Task to carry out ->
Reproduce the entries below exactly, but only from the line containing "r2SCAN run on V6WFe" to the line containing "compound, symmetry, system, method, remark, result", inclusive.

Extracted entries ->
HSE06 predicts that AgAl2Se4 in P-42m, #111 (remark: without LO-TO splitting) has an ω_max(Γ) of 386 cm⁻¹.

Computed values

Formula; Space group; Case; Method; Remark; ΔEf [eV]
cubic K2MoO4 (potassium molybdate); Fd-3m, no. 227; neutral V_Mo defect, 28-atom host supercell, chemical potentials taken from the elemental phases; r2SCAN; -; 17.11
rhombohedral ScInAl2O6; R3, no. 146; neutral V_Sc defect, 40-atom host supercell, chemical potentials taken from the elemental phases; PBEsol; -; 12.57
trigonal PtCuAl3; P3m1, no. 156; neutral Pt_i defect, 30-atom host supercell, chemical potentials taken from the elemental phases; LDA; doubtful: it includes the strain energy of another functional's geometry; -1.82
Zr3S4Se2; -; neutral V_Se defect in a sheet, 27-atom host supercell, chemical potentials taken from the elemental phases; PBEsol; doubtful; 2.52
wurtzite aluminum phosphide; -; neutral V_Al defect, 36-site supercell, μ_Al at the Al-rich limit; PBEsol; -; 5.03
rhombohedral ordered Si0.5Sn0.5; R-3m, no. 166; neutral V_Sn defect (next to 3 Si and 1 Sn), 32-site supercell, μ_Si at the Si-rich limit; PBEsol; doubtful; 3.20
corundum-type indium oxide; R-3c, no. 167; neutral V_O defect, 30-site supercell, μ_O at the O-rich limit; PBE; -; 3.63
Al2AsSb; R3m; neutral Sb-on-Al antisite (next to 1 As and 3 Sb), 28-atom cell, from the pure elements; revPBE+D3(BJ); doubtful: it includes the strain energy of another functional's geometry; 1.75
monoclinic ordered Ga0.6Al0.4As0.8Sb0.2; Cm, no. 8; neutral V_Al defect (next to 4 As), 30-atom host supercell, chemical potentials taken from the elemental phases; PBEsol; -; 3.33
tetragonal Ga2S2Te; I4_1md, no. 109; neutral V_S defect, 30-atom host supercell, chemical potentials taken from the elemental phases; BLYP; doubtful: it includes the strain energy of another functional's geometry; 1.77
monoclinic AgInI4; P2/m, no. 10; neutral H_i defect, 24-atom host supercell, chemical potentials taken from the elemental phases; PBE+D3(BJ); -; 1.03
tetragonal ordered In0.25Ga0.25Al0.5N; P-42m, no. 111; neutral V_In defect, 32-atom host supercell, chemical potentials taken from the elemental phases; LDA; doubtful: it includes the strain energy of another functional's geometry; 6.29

...

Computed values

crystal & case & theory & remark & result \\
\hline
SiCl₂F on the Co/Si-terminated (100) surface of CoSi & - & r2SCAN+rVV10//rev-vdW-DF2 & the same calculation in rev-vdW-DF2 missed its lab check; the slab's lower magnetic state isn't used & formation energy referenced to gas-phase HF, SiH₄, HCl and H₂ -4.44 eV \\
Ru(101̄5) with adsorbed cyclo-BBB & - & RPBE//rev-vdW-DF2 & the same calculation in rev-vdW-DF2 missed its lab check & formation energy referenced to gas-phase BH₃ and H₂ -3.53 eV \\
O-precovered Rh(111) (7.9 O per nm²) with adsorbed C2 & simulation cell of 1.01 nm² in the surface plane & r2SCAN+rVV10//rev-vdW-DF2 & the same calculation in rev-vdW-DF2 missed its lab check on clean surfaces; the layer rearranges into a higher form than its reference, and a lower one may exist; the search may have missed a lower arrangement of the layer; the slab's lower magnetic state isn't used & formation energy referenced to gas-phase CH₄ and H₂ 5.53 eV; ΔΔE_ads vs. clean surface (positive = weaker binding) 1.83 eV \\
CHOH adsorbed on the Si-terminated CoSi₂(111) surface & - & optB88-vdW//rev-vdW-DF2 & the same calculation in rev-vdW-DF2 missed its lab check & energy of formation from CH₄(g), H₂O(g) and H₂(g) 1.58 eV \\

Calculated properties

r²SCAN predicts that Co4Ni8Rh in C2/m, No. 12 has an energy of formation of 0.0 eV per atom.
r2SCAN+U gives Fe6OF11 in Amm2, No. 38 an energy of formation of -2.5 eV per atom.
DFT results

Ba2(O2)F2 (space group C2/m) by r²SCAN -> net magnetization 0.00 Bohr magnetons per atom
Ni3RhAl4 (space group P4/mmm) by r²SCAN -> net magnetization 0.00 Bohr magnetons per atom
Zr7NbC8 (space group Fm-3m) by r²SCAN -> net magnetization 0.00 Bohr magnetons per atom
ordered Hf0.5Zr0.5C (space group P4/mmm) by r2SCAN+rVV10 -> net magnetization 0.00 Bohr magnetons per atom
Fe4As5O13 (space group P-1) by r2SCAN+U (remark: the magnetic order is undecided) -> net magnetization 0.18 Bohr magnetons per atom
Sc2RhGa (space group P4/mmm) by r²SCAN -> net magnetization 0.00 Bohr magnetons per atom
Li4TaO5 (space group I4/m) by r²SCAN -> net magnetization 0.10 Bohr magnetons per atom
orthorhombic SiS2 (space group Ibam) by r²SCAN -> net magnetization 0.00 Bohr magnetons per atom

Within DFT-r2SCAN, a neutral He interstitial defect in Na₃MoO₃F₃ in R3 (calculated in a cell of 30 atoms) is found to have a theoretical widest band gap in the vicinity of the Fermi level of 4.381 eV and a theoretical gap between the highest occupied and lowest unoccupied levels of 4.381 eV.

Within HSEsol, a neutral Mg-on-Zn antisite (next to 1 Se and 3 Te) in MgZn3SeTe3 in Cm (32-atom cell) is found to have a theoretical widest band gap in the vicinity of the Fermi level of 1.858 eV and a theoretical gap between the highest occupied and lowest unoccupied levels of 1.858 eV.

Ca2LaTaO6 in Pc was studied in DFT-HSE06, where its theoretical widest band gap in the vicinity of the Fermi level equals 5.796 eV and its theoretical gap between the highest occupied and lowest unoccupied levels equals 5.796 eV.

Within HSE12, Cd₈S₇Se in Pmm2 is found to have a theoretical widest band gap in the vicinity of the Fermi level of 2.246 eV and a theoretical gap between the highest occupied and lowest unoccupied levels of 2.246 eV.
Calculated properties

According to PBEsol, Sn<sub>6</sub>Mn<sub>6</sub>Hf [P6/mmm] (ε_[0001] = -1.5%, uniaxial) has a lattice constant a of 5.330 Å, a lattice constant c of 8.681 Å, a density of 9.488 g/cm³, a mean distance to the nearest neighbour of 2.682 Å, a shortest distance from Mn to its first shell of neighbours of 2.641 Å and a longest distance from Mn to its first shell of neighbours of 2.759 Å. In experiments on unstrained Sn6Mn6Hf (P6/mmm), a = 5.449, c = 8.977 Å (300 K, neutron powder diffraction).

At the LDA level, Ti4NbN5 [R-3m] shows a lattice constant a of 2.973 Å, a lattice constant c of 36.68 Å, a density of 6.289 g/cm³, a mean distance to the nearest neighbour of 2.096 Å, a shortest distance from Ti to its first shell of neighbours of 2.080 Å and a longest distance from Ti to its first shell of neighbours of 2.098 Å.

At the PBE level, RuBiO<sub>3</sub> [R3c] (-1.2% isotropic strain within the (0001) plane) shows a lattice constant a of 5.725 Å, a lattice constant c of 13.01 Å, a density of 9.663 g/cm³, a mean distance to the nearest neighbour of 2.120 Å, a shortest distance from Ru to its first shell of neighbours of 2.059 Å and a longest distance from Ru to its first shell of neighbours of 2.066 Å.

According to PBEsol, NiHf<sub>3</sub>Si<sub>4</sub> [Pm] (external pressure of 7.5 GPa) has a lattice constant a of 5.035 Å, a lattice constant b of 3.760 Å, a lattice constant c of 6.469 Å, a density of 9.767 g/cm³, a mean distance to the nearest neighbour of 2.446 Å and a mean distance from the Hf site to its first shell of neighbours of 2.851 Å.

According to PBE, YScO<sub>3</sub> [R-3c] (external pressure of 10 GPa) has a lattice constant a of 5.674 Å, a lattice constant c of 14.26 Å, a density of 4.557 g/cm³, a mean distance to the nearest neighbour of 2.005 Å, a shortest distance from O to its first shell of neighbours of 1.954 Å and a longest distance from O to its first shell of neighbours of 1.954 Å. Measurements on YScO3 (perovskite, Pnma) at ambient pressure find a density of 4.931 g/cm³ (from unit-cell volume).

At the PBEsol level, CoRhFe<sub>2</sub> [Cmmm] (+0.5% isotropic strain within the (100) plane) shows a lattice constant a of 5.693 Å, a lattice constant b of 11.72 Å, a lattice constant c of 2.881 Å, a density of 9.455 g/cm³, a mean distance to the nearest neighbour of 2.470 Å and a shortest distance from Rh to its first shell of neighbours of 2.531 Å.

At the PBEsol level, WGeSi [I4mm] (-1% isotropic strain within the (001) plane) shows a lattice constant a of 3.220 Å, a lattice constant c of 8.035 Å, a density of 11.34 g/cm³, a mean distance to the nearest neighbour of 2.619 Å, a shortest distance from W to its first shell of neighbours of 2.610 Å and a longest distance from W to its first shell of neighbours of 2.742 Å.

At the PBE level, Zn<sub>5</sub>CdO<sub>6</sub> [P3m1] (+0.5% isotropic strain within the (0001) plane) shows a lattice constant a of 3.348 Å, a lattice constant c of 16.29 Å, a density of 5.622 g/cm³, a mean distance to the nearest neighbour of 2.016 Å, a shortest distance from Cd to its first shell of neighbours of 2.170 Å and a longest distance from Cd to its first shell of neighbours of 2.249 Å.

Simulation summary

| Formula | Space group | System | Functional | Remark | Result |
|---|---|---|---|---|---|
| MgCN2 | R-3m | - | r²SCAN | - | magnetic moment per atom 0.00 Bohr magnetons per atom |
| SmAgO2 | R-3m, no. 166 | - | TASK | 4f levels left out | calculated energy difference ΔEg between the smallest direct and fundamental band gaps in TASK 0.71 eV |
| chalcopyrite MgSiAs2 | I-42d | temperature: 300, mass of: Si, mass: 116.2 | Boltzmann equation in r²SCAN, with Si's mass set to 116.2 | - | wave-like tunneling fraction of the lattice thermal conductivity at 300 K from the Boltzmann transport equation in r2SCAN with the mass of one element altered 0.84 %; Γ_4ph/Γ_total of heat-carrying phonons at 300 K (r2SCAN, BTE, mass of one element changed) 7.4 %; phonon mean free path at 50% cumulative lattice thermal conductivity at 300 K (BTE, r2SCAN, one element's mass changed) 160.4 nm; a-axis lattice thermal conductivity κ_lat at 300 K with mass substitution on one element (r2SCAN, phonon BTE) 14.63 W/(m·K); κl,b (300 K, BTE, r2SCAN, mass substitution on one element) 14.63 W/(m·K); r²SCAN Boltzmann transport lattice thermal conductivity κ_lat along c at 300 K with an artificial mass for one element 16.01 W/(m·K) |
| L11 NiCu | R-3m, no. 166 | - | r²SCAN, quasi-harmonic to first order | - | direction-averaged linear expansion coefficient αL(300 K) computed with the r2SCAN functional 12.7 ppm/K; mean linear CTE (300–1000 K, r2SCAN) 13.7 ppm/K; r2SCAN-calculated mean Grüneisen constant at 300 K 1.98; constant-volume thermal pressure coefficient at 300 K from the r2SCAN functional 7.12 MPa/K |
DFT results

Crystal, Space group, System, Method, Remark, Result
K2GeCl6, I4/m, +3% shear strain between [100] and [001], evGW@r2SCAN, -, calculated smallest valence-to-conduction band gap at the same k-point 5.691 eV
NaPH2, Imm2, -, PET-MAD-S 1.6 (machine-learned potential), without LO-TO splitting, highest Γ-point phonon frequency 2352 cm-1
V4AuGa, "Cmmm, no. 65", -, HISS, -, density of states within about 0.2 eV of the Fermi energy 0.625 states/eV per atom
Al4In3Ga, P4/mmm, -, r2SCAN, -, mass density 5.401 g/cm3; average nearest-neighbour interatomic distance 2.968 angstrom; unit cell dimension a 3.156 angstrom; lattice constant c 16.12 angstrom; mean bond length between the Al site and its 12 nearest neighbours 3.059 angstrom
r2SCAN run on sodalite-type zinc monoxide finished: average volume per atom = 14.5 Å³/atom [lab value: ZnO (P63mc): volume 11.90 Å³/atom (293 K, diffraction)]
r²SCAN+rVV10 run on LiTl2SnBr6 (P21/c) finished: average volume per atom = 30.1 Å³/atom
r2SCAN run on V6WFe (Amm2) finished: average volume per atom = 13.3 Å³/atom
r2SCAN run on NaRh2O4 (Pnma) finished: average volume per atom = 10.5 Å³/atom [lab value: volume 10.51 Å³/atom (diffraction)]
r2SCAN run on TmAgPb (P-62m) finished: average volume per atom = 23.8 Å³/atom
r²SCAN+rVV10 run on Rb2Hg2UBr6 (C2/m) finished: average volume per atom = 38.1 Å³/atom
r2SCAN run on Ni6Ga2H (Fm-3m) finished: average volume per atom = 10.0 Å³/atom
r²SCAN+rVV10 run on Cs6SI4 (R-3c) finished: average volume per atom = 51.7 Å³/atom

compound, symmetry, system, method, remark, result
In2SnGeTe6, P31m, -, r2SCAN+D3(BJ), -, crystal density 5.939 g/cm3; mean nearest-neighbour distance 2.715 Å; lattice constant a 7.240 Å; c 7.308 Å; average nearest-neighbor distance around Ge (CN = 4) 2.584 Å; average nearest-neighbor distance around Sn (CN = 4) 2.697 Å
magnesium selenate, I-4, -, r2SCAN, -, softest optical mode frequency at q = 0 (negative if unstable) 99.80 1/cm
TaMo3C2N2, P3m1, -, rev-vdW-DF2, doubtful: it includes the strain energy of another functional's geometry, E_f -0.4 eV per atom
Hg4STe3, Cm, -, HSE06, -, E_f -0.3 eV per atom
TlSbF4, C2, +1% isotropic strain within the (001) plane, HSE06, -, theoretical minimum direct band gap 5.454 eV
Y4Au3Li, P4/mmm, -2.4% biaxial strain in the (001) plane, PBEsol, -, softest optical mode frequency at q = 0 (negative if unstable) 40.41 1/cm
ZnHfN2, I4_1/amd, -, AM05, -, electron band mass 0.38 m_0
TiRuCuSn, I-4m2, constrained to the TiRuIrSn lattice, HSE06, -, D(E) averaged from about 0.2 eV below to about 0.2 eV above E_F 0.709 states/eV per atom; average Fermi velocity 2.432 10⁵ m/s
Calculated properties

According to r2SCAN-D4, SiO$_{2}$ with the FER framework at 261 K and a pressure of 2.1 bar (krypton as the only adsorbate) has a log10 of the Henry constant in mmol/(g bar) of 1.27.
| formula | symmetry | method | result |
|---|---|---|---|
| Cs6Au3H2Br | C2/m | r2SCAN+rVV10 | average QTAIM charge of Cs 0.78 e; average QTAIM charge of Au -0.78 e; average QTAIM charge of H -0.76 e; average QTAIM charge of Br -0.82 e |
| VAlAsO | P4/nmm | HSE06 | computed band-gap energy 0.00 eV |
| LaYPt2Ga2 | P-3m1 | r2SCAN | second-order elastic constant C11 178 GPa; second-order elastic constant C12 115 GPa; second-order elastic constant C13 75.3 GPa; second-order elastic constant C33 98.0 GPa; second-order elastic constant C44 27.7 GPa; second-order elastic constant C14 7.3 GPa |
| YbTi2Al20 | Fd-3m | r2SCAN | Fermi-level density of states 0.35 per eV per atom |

...

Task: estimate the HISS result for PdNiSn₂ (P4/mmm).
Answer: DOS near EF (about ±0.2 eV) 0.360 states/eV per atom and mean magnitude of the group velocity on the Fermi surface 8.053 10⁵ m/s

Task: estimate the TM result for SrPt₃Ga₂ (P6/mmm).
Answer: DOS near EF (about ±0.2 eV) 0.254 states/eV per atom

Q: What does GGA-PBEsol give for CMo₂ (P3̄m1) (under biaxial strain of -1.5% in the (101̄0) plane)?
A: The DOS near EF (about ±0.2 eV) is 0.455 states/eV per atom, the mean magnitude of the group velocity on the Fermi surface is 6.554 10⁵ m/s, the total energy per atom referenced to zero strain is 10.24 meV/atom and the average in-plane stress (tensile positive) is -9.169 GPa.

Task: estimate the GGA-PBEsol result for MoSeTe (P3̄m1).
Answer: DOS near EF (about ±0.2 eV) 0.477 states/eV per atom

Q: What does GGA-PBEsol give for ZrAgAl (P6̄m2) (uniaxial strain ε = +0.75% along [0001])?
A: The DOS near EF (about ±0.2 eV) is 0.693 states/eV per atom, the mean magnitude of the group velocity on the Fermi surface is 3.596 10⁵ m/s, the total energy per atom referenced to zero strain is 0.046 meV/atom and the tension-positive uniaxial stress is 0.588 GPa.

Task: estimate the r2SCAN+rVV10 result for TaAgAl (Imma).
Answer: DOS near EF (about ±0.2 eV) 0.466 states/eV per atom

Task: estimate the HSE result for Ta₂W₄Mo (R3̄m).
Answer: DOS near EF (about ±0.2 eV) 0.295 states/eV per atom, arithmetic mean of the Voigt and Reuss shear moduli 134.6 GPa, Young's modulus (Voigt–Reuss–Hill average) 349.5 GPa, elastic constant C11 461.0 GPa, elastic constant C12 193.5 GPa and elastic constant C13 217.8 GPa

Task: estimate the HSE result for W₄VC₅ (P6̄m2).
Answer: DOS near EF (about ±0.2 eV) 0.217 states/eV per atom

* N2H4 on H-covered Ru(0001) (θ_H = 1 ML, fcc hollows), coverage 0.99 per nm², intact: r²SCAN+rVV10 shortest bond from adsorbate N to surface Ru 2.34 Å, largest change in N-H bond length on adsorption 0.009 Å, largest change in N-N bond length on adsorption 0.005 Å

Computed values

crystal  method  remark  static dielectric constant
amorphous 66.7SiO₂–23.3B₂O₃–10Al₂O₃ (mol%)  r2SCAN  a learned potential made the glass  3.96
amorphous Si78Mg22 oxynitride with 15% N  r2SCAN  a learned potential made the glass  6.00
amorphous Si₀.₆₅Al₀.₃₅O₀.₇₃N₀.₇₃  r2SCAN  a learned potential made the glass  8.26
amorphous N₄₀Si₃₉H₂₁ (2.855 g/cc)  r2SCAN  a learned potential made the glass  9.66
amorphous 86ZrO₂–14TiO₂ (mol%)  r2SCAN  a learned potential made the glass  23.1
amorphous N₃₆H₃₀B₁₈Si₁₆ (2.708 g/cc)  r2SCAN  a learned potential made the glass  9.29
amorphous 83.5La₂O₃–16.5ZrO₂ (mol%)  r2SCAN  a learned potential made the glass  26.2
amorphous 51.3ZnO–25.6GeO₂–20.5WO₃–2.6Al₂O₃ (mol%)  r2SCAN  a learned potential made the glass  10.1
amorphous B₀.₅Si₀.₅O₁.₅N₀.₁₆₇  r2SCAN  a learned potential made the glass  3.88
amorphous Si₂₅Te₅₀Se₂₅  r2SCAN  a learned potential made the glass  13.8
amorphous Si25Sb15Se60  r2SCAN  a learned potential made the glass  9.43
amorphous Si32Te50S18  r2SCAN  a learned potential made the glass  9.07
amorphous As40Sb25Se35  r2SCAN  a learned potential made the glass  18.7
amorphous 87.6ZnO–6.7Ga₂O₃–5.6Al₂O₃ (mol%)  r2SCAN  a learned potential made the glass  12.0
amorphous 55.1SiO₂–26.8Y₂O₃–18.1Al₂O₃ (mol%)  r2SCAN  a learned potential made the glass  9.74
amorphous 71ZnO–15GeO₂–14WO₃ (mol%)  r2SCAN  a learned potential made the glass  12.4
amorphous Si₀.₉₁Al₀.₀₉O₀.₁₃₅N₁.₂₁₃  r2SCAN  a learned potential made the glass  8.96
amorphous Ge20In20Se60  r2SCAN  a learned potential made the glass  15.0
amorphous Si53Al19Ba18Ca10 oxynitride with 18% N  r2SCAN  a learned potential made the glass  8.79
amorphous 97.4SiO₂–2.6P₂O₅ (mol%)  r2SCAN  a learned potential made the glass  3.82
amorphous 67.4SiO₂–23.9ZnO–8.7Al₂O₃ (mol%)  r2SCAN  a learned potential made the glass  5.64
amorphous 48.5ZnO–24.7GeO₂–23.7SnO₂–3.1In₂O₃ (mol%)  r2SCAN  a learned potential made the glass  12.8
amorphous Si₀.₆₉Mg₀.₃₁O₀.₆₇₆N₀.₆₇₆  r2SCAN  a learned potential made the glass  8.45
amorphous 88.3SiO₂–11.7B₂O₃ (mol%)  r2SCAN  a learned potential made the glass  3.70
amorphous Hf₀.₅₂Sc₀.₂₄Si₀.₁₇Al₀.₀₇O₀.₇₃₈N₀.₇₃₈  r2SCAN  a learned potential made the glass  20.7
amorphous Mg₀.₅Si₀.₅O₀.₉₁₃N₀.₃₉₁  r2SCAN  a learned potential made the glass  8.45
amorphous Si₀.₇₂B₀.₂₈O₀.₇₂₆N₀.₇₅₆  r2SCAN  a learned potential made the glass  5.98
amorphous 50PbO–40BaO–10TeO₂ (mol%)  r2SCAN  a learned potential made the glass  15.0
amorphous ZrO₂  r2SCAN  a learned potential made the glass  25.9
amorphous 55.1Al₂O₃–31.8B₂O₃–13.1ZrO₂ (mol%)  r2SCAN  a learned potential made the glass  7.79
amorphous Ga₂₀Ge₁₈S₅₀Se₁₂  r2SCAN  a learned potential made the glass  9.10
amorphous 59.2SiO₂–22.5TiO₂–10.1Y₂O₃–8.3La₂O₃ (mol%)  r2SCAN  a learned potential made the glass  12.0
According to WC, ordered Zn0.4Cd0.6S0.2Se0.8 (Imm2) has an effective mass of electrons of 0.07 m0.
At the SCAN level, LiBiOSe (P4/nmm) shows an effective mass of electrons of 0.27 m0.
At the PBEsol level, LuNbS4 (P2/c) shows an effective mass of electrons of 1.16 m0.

Final answer ->
r2SCAN run on V6WFe (Amm2) finished: average volume per atom = 13.3 Å³/atom
r2SCAN run on NaRh2O4 (Pnma) finished: average volume per atom = 10.5 Å³/atom [lab value: volume 10.51 Å³/atom (diffraction)]
r2SCAN run on TmAgPb (P-62m) finished: average volume per atom = 23.8 Å³/atom
r²SCAN+rVV10 run on Rb2Hg2UBr6 (C2/m) finished: average volume per atom = 38.1 Å³/atom
r2SCAN run on Ni6Ga2H (Fm-3m) finished: average volume per atom = 10.0 Å³/atom
r²SCAN+rVV10 run on Cs6SI4 (R-3c) finished: average volume per atom = 51.7 Å³/atom

compound, symmetry, system, method, remark, result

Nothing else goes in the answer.